Aaron StreetTechnical Infrastructure Architecture and Global Network Manager

Commented:
yes seperate switchs per subnet (a vlan is in effect a seperate switch), i often plan a network as seperate physical switchs, and then condence it down to VLAN's if possible or needed. Plan networks logicaly first and then think of how you will do it physicaly :)

and yes about the keeping your current network address range..

it works somethign like

the core router/switch. has the first port assigend an IP address of 192.168.0.1 (this becomes your default gate way for all devices attached to switchs connected back to that port though the network)

and I would assing the last port to have a network address of some thing like 10.0.0.1 with a subnet of 255.255.255.252. then set the internal IP address of your router /gateway /firewall as 10.0.0.2 255.255.255.252.
(most people set either the first or the last port/ipaddress in a network as the default gate way)
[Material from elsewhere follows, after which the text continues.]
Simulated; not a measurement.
{"formula": "BaAgSb", "space_group": "P6_3/mmc", "property": "point defect", "of": {"defect": "K on Ba's site"}, "method": {"name": "r²SCAN+rVV10 supercell at one k-point, searched from several starting structures in PBEsol, corrected for its size, and set against HSE06's band edges", "program": "VASP 6.6.1, with our DFT code for the band edges and the permittivity, and pydefect 0.10.1 for the correction", "known_error": "Twenty-four acceptors' levels were 0.26 eV from measured ones on average, and mostly too deep; formation energies were 0.5 eV off for Schottky and Frenkel pairs, nearly all in halides, and a like calculation of neutral oxygen vacancies was 0.8 eV off."}, "notes": ["Charges from +1 to −1 were calculated, in a supercell of 48 atoms whose images lie 9.7 Å apart. There, at one mean-value k-point, away from Γ, VASP relaxed eight defect structures with PBEsol, and then, with r²SCAN+rVV10, the best at each charge that the defect held. A relaxation stops, often at its first step in the second functional, once it is predicted to gain under 4 meV more in the first or 8 meV in the second, and that gain is counted. One that runs out of steps may have up to 50 meV left. The size correction (after Kumagai and Oba) uses a static permittivity of 19 to 20 by axis.", "Only the nearest neighbours are listed, so longer bonds may be left out.", "The remaining notes are on the crystal's structure and ground state.", "With spin–orbit coupling a gap in r²SCAN+rVV10 is usually too narrow, so it needn't be nearer the real one than the gap without."], "caution": "Some of these results are doubtful; see the notes after them.", "values": {"host_band_gap_eV": 0.51, "stable_charges": [0, -1], "transition_levels": [{"charges": "0/-1", "above_valence_band_eV": 0.01, "below_conduction_band_eV": 0.5, "kind": "shallow acceptor"}], "formation_energy_with_fermi_level_at_valence_band_top_eV": {"0": -0.13, "-1": -0.12}, "formation_energy_with_fermi_level_in_mid_gap_eV": -0.37, "growth_for_these_energies": {"favours_the_defect": "most", "chemical_potentials_from_elements_at_0_K_eV": {"K": -0.91, "Ba": -2.55}, "in_equilibrium_with": ["elemental Ag", "solid KSb from the Materials Project"]}}, "structure": {"cell": {"a": 4.843, "c": 9.202}, "sites": [["Ba", "2a", 0, 0, 0], ["Ag", "2c", "1/3", "2/3", 0.25], ["Sb", "2d", "1/3", "2/3", 0.75]], "relaxed_in": "r²SCAN+rVV10", "starting_structure": "a calculated one from the Materials Project"}, "ground_state": {"method": "r²SCAN+rVV10", "program": "our DFT code", "energy_above_hull_meV_per_atom": 0, "magnetic_order": "none"}, "notes_on_the_results": {"notes": ["Its formation energy is below zero at every Fermi level, so either the crystal takes up this defect in bulk, or a competing phase that would limit it isn't listed.", "Aligned by the mean electrostatic potential, HSE06's valence-band top lies 0.17 eV below r²SCAN+rVV10's, and its conduction-band bottom 0.16 eV above r²SCAN+rVV10's, whose gap is 0.18 eV with the supercell's settings. These values leave out spin–orbit coupling, which narrows the ground state's gap by 0.16 eV. Unless it is said below, a deep level stays put while those edges move, so its depth changes by that edge's shift.", "The level (0/−1) is shallow: no deeper state of its hole was found by a search that began in PBEsol, and a hydrogen-like model with a calculated band mass of 0.16 free-electron masses binds it by under 0.01 eV.", "At a charge of −1, it has 6 Ag at 3.59 Å, 6 Sb at 3.61 to 3.68 Å and 5 Ba at 4.55 to 4.84 Å, where Ba had 6 Ag at 3.62 Å, 6 Sb at 3.62 Å and 5 Ba at 4.60 to 4.84 Å.", "With the Fermi level at the valence-band top, the formation energy is 0.88 eV at a charge of +1. By these runs that charge is never stable, and in a larger cell the defect may not keep it.", "The remaining notes are on the crystal's structure and ground state.", "In r²SCAN+rVV10, a gap as narrow as this crystal's is often half the real one, or less."]}, "run_times": {"this_property": ["Our DFT code, r²SCAN single point, 2 runs (6 atoms): 6 s (75 k-points) and 8 s (256 k-points) on 4 vCPUs (AMD EPYC).", "Our DFT code, r²SCAN single point with band energies, 4 runs (6 atoms): from 5 s (144 k-points, bands at 4 k-points) to 11 s (196 k-points, bands at 84 k-points) on 4 vCPUs (AMD EPYC), summing to 30 s.", "Our DFT code, HSE06 single point (6 atoms, 108 k-points): 20 s on 16 vCPUs (AMD EPYC).", "Our DFT code, r²SCAN DFPT Γ-point phonons, permittivity and Born charges with their ground state (6 atoms, 196 k-points, 726-point k-mesh for the density and further k-points of its own for the field's response): 65 s on 16 vCPUs (AMD EPYC).", "pydefect, finite-size charge corrections, 9 runs: 2 to 3 s each on 4 vCPUs (Intel Xeon), summing to 19 s.", "Its runs, timed or not, include those on the perfect crystal, and any on an element, but not those behind its hull of competing phases."]}}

then you simple enable routing proticol and enter the networks you want to be routed.
and set on the switch that 10.0.0.2 is the default gate way for the core switch, any destination networks ip address it dose not know about it forwards to the exteranal connected router and so you are connected to the internet.

in this case 192.168.0.0 255.255.255.0
and 10.0.0.0 255.255.255.252

this will forward all data between networks and the internet.

you can then look in to access list where you can block data with rules between networks.. (may be you only want people to be able to talk to the servers on a small range of port addresses)

when adding a new network. you simple log on to the core switch/router. give the port you are going to use and ip address and subnetmask

on a cisco switch this is simple

#interface gig1/0/5 (switch number/module number/ port number. this is for if you have a stack of switchs mutiple modules installed, all Cisco switchs use the same basic IOS)

then type
#ip address xxx.xxx.xxx.xxx  yyy.yyy.yyy.yyy (hard aint it ;) )

and then go in to the routing protcol console page and type

#network xxx.xxx.xxx.xxx yyy.yyy.yyy.yyy

thats it for basic routing set up..

of course with access lists and stuff there is lots more to it. but that is the simplest way it will work. after that its up to you how far you want to take it.....

set it up on a test switch, play with it for a bit (infact get packet tracer 4.1 you can serch and find a download its a nice simple cisco network simulator with very easy to set up configs that you can even copy and past in to a real switch config!!) and you can even view the packets graphicaly going over the network step through. see waht is happening when they hit the switch. Its a great way to practic you network.